By Terry Trucco
Dark libations like bourbon and rye don’t wind up in cocktails nearly as often as the clear stuff, like vodka and gin. But they get mixed with something other than water a lot more than scotch.
Purists might say the reason is obvious. Or as my husband puts it, why ruin a great single malt?
That, of course, makes scotch the Everest of cocktail ingredients, a liquid gauntlet thrown down to adventurous bartenders. The mixing team at The Pierre’s Two-e Bar couldn’t resist temptation.
Through June the bar offers a specialty menu of five cocktails built on aged single malts. If you’ve ever wondered how 12-year Coal Ila might look – and taste – in a stemmed champagne glass paired with blended Scotch Gravya Liquor, Frangelico and Prosecco, it’s called the Nutty Scotsman, and it’s a lively, complex quaff.

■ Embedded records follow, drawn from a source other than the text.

Computed values

SrCaPt2Ga intermetallic (#44), -1% equibiaxial strain in (010) by GGA-PBEsol → DOS within ~0.2 eV of E_F 0.397 states/eV per atom, ΔE vs. the undeformed cell 2.067 meV per atom, average of the two in-plane principal stresses (tension taken as positive) -1.503 GPa
Ag5Pd intermetallic (#155), in the Ag5In lattice by r²SCAN → DOS within ~0.2 eV of E_F 0.275 states/eV per atom
niobium gallium carbide Nb2GaC (#166) by GGA-PBEsol → DOS within ~0.2 eV of E_F 0.438 states/eV per atom, average Fermi velocity 4.882 10⁵ m/s, ħω_p (directional average) 4.894 eV, in-plane Drude plasma frequency 4.920 eV, intraband plasma energy for polarisation parallel to the c axis 4.842 eV, directionally averaged resistivity–mean free path product 11.82 10⁻¹⁶ Ω m²
NbCoNiAl intermetallic (#216) by PBEsol+SOC → DOS within ~0.2 eV of E_F 0.996 states/eV per atom, largest local magnetic moment (spin contribution) 0.545 μB, maximum absolute site-resolved orbital moment m_orb 0.027 μB
Sc4NiIr3 (I4/mmm) by vdW-DF → DOS within ~0.2 eV of E_F 0.433 states/eV per atom
Au2Cu2Sn intermetallic (#107) by vdW-DF-cx (remark: doubtful: it relaxed to a cell whose proportions differ from the given one's by over 8%) → DOS within ~0.2 eV of E_F 0.284 states/eV per atom
Ta2ZnAl intermetallic (#38), biaxially strained by +3% in the (001) plane, cell otherwise fixed by HSEsol → DOS within ~0.2 eV of E_F 0.353 states/eV per atom, average Fermi velocity 4.765 10⁵ m/s, ΔE vs. the undeformed cell 37.57 meV per atom, average of the two in-plane principal stresses (tension taken as positive) 11.72 GPa
B2 MnPd (Pm-3m), +2% biaxial strain in the (110) plane by r²SCAN (remark: not the ground state) → DOS within ~0.2 eV of E_F 0.496 states/eV per atom, spin polarisation near the Fermi level -42.94 %, largest local magnetic moment (spin contribution) 4.258 μB, average of the two in-plane principal stresses (tension taken as positive) 3.264 GPa; vs experiment: unstrained MnPd (CuAuI type, P4/mmm): ordered moment = 4.4 μB (for Mn, 298 K, neutron diffraction)
Nb5Cr intermetallic (#65) by HSE12s → DOS within ~0.2 eV of E_F 0.982 states/eV per atom
1T-NbSe2, external pressure of 4 GPa by HSE06+D3(BJ) → DOS within ~0.2 eV of E_F 0.395 states/eV per atom, average Fermi velocity 6.867 10⁵ m/s
MgZnAl intermetallic (#189) by r2SCAN-L → DOS within ~0.2 eV of E_F 0.343 states/eV per atom
LaYCuZn intermetallic (#216), in the LaYAgZn lattice by AM05 → DOS within ~0.2 eV of E_F 1.011 states/eV per atom, average Fermi velocity 3.089 10⁵ m/s
CaPtP (P-6m2) by WC → DOS within ~0.2 eV of E_F 0.419 states/eV per atom, average Fermi velocity 6.545 10⁵ m/s
MoCuZn2 intermetallic (#123) by GGA-PBEsol → DOS within ~0.2 eV of E_F 0.314 states/eV per atom, average Fermi velocity 7.555 10⁵ m/s, Hill shear modulus 47.46 GPa, Young's modulus (Voigt–Reuss–Hill average) 130.0 GPa, C11 299.4 GPa, C12 76.48 GPa
Au3CuAg2 intermetallic (#12), -1.5% uniaxial deformation along [010] by r2SCAN+SOC → DOS within ~0.2 eV of E_F 0.248 states/eV per atom
yttrium cobalt phosphide YCo2P2 (#139), biaxially strained by -2.4% in the (100) plane, cell otherwise fixed by r²SCAN → DOS within ~0.2 eV of E_F 0.314 states/eV per atom, spin polarisation near the Fermi level 4.01 %, largest local magnetic moment (spin contribution) 0.809 μB, ΔE vs. the undeformed cell 20.11 meV per atom, average of the two in-plane principal stresses (tension taken as positive) -10.41 GPa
Within LDA, a sheet of BiSbSe3 (-1.2% biaxial strain in its plane) is found to have a calculated bandgap energy of 0.83 eV.

Within B3LYP, cubic Mg2Si (Fm-3m, cubic) is found to have a calculated bandgap energy of 1.13 eV. Experiment gives Mg2Si (Fm-3m) a band gap of 0.77 eV (antifluorite, 0 K, indirect).

Within PBE+U, orthorhombic Sn2PbBaO6 (Pmm2, orthorhombic) is found to have a calculated bandgap energy of 0.19 eV.

hexagonal LaYCl6 (P-6, hexagonal) (+1% (0001) biaxial strain) was studied in PBE, where its calculated bandgap energy equals 3.86 eV.

Mo2SeTe3 (P3m1) (+0.8% uniaxial strain along [0001]) was studied in PBE0, where its calculated bandgap energy equals 1.75 eV.

Within r2SCAN+rVV10, hexagonal Zr3Ge3N8 (P-6, hexagonal) is found to have a calculated bandgap energy of 1.89 eV.

Within HSEsol, orthorhombic AlGaNSb (Pmm2, orthorhombic) is found to have a calculated bandgap energy of 0.00 eV.

monoclinic SiGe5N8 (Pm, monoclinic) (-0.8% (001) biaxial strain) was studied in PBE, where its calculated bandgap energy equals 2.23 eV.

Within HSE06@PBE, orthorhombic Ge2N2O (Cmc21, orthorhombic) is found to have a calculated bandgap energy of 4.26 eV.

trigonal CaH2O2 (P-3m1, trigonal) was studied in rSCAN, where its calculated bandgap energy equals 4.90 eV.

Within PBE, orthorhombic GeSi2O6 (C222, orthorhombic) (under an applied pressure of 3 GPa) is found to have a calculated bandgap energy of 4.46 eV.

zinc blende FeN (+1% (001) biaxial strain) was studied in AM05, where its calculated bandgap energy equals 0.00 eV.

Scotch proved the most challenging mixer the Two-e bartenders ever tackled, says Paul Johnson, a member of the team that cooks up a new batch of bespoke cocktails every season. “Scotch doesn’t play nice with other ingredients,” he says.

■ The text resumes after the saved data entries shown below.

First-principles data

molybdenum, under uniaxial strain of +2.4% in the [001] direction, other dimensions fixed by PET-MAD-S 1.6 (machine-learned potential) -> elastic strain energy 8.374 meV per atom, axial stress under uniaxial loading (tensile positive) 7.089 GPa
monoclinic La2ScInO6 (space group P21/c, no. 14) by evGW0@r²SCAN -> calculated bandgap energy 5.73 eV
Sr2Fe2O5 (space group Pbcm), +0.8% uniaxial strain along [010] by r2SCAN -> volume 13.5 Å3/atom; vs experiment: unstrained Sr2Fe2O5 (Ima2): volume 13.57 Å³/atom (diffraction)
tetragonal Zr2AgNi3In2 (space group P-4m2, no. 115), -3% strain applied along the [001] axis by PET-OMat-S (machine-learned potential) -> elastic strain energy 2.633 meV per atom, axial stress under uniaxial loading (tensile positive) -1.770 GPa
BaSrAu3Ge4As (space group Pmm2) by PBEsol -> DOS within ~0.2 eV of EF 0.370 states/eV per atom
triclinic C11H13ClN2O (space group P-1, no. 2), +1% strain applied along the [100] axis by HSE06+D3 (remark: doubtful) -> direction-averaged hole mass mh (harmonic mean) 5.696 m₀
MgCdBeZnS4 (space group I-4) by HSE06 -> volume 20.2 Å3/atom
monoclinic ZrW2TaC4 (space group C2/m, no. 12) by r2SCAN -> DOS within ~0.2 eV of EF 0.252 states/eV per atom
Simulation summary

a-InGaZnO$_4$ obtained at a quenching rate of 270 K ps⁻¹, Ga atom (bonded to 4 O; 3.22 Å from the defect) at an O vacancy holding one H (charge +1; as H on metal; the missing O was bonded to 1 In, 1 Ga and 2 Zn; nearest metals Ga at 1.9 Å, Zn at 2.0 Å, In at 2.1 Å, Zn at 2.6 Å and Ga at 3.5 Å)
functional: r2SCAN
remark: not checked against measurements; a learned potential made the glass; without the cell's charged background, about 0.2 eV higher per unit of positive charge; with the core hole its sign may differ
initial-state Ga 1s binding-energy shift (relative to its element's mean in the defect-free film): -0.27 eV
initial-state Ga 1s binding-energy shift (relative to the same atom without the defect): -0.04 eV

Calculated properties

| Formula | Space group | Case | Functional | Workfunction [eV] |
|---|---|---|---|---|
| Ru2ZrGa | P4/mmm | (111) surface | r2SCAN | 4.5 |
| (010)-oriented Ti₂GaN surface | Cmcm | - | r2SCAN | 4.8 |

HSE06 run on Na2Li2Zn2SeS3 in Cm finished: enthalpy of formation = -1.17 eV atom⁻¹
PET-MAD-S 1.6 (machine-learned potential) run on ZrSi5C4Ge2 in P3m1 finished: enthalpy of formation = 0.13 eV atom⁻¹
r2SCAN+D3(BJ)-ATM run on Al6 Ta1 Ti4 W1 in C2/m finished: enthalpy of formation = -0.36 eV atom⁻¹
SevenNet-0 (machine-learned potential) run on O9 Sc4 Sr3 in R-3m finished: enthalpy of formation = -3.27 eV atom⁻¹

DFT results

Compound  Space group  Case  Functional  Remark  Result  lab value
InGaAl2O6  Cm  +3% biaxial strain in the (100) plane  HSE06@PBE  -  calculated smallest direct gap 4.021 eV  -
NbTaO₅  Pm, #6  -  LDA  -  lattice constant a 3.798 Å; lattice constant c 6.714 Å; density 6.308 g/cm³; β of the conventional cell 106.3 °; longest distance from O to its first shell of neighbours 2.221 Å  -
ferroelectric NaNO₂  -  +0.8% uniaxial strain parallel to [001]  PBEsol  -  calculated smallest direct gap 2.565 eV  unstrained NaNO2 (Imm2): optical gap 3.22 eV (77 K, optical absorption onset)
HMnO2  Pmn21  -  r²SCAN  not the ground state  volume 8.5 Å³/atom  HMnO2 (Pnma): volume 8.72 Å³/atom (diffraction)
{"compound": "HgZnS2", "space_group": "P3m1, No. 156", "method": "GW (G0W0@PBE)", "theoretical band gap [eV]": 1.09}
{"compound": "MnFe2Pd2Ni7", "space_group": "Pmm2, No. 25", "system": "ε = +1.6% along [010], all other strain components zero", "method": "DFT (PBE)", "theoretical band gap [eV]": 0.00}
{"compound": "CoNi2Si6", "space_group": "Cmcm, No. 63", "method": "DFT-LDA", "theoretical band gap [eV]": 0.00}
{"compound": "Sn2NBr", "system": "2D sheet, +1.6% in-plane uniaxial strain perpendicular to the shortest lattice vector, other dimensions fixed", "method": "DFT (PBE)", "theoretical band gap [eV]": 0.70}
{"compound": "NiW", "space_group": "P4/mmm, No. 123", "system": "same cell size and shape as NiFe", "method": "WC", "theoretical band gap [eV]": 0.00}
{"compound": "YSc2InN4", "space_group": "I4/mmm, No. 139", "method": "DFT (r2SCAN)", "theoretical band gap [eV]": 1.04}
{"compound": "CuPt-ordered InGaP2", "space_group": "R3m, No. 160", "system": "(0001) plane strained biaxially by -1.5%", "method": "DFT-LDA", "theoretical band gap [eV]": 0.77, "experimental value": "unstrained Ga0.5In0.5P (CuPt-ordered, R3m): band gap 1.85 eV (298 K, ordered alloy, smallest gap observed)"}
{"compound": "zinc-blende ZnS", "space_group": "F-43m, No. 216", "method": "GW (G0W0@PBE)", "theoretical band gap [eV]": 3.38, "experimental value": "band gap 3.84 eV (β, zincblende)"}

First-principles data

## CdIn2SiP4 [I-42m], (101) surface
r²SCAN+rVV10 results
surface energy σ: 1.06 J/m^2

Computed values

Y5Se7 (space group C2/m), gap: HSE06, wavelength: 193, period: 40, width: 12, height: 150; Meep, on r2SCAN+rVV10; extinction ratio of the wire grid at 193 nm 36.7 dB; transmission of the wire grid at 193 nm 54 %
Rh6Sr5O18 (space group Im-3); r2SCAN; maximum atomic magnetic moment μ_max 0.60 μB; magnetization 0.00 T; abs(P(E_F)) 0.00 %; E(lowest non-FM order) − E(FM) -10 meV per magnetic atom
VTiCuS4 (space group Pmma); r2SCAN; calculated band gap E_g 0.00 eV
CdAsP (space group Pna21); r2SCAN; formation energy -0.15 eV atom⁻¹
indium trifluoride (InF3) (space group R-3c); rev-vdW-DF2; mass per unit volume 4.87 g/cm3; signed distance to the hull of all other phases (positive above) -804 meV per atom; vs lab value: density = 4.39 g/cm³ (hexagonal, 298 K)
Ti4CN3 (space group Cmmm); r2SCAN; average volume per atom 9.6 Å³ per atom
ZnHoAsO (space group R-3m); r2SCAN+rVV10; formation energy -2.07 eV atom⁻¹
tantalum orthoborate (TaBO4) (space group I41/amd); HSE06 with spin-orbit coupling; HSE06 band gap including spin–orbit coupling 5.25 eV; HSE06 topological band gap 0.00 eV
β-brass (ZnCu); r2SCAN with the coupling to phonons; electronic specific heat coefficient γ calculated with r2SCAN 1.44 mJ/(mol K²)
K2Ca2Si2O7 (space group P-31m); r2SCAN; average volume per atom 13.4 Å³ per atom
VAlO3 (space group R-3); Boltzmann equation in the hybrid HSE06; wave-like tunneling fraction of κ_L at 300 K from the Boltzmann transport equation with HSE06 2.08 %; average phonon linewidth as a percentage of frequency at 300 K from a BTE calculation at the HSE06 level 0.98 %
Cu2S3 (space group Fdd2), (120) surface; r2SCAN+rVV10 (remark: may be polar); specific surface energy 0.48 J m⁻²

DFT results

Crystal	Case	Method	Remark	Ru 3d5/2 core-electron binding energy (CEBE) from E_F on a scale anchored to one measured line [eV]	XPS chemical shift of Ru 3d5/2 from the substrate component [eV]
clean Ru(0001) surface	surface Ru atom (bonded to 9 Ru, and to O and C of the adsorbate; level with the adsorbate-free surface's top heavy atom) beside reacted tricarbonyl(2,3-dimethylbutadiene)ruthenium (split into C8H10O2Ru (on Ru) and CO (on Ru)), adsorption density 0.99 nm⁻²	PBEsol ΔSCF on r2SCAN+rVV10 geometries	its lab check passed, but had no case like this; other products may be lower	279.89	-0.11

It took 15 attempts to come up with the final five. They range from the Pear Soiree — 10-year Glenmorangie, Drambuie, vodka, sage and pear – so light the taste of scotch whispers, to Shimmer Dim, a hearty scotch take on a Manhattan made with 12-year Cragganmore, tawny port, cinnamon syrup and Angostura bitters.
Will they convert single malt chauvinists? Probably not. But for cocktail enthusiasts eager to sample something you haven’t tasted a zillion times, you’ve got five clever concoctions to choose from. Sip enough, and you’ll imagine yourself in the Highlands before the night’s out.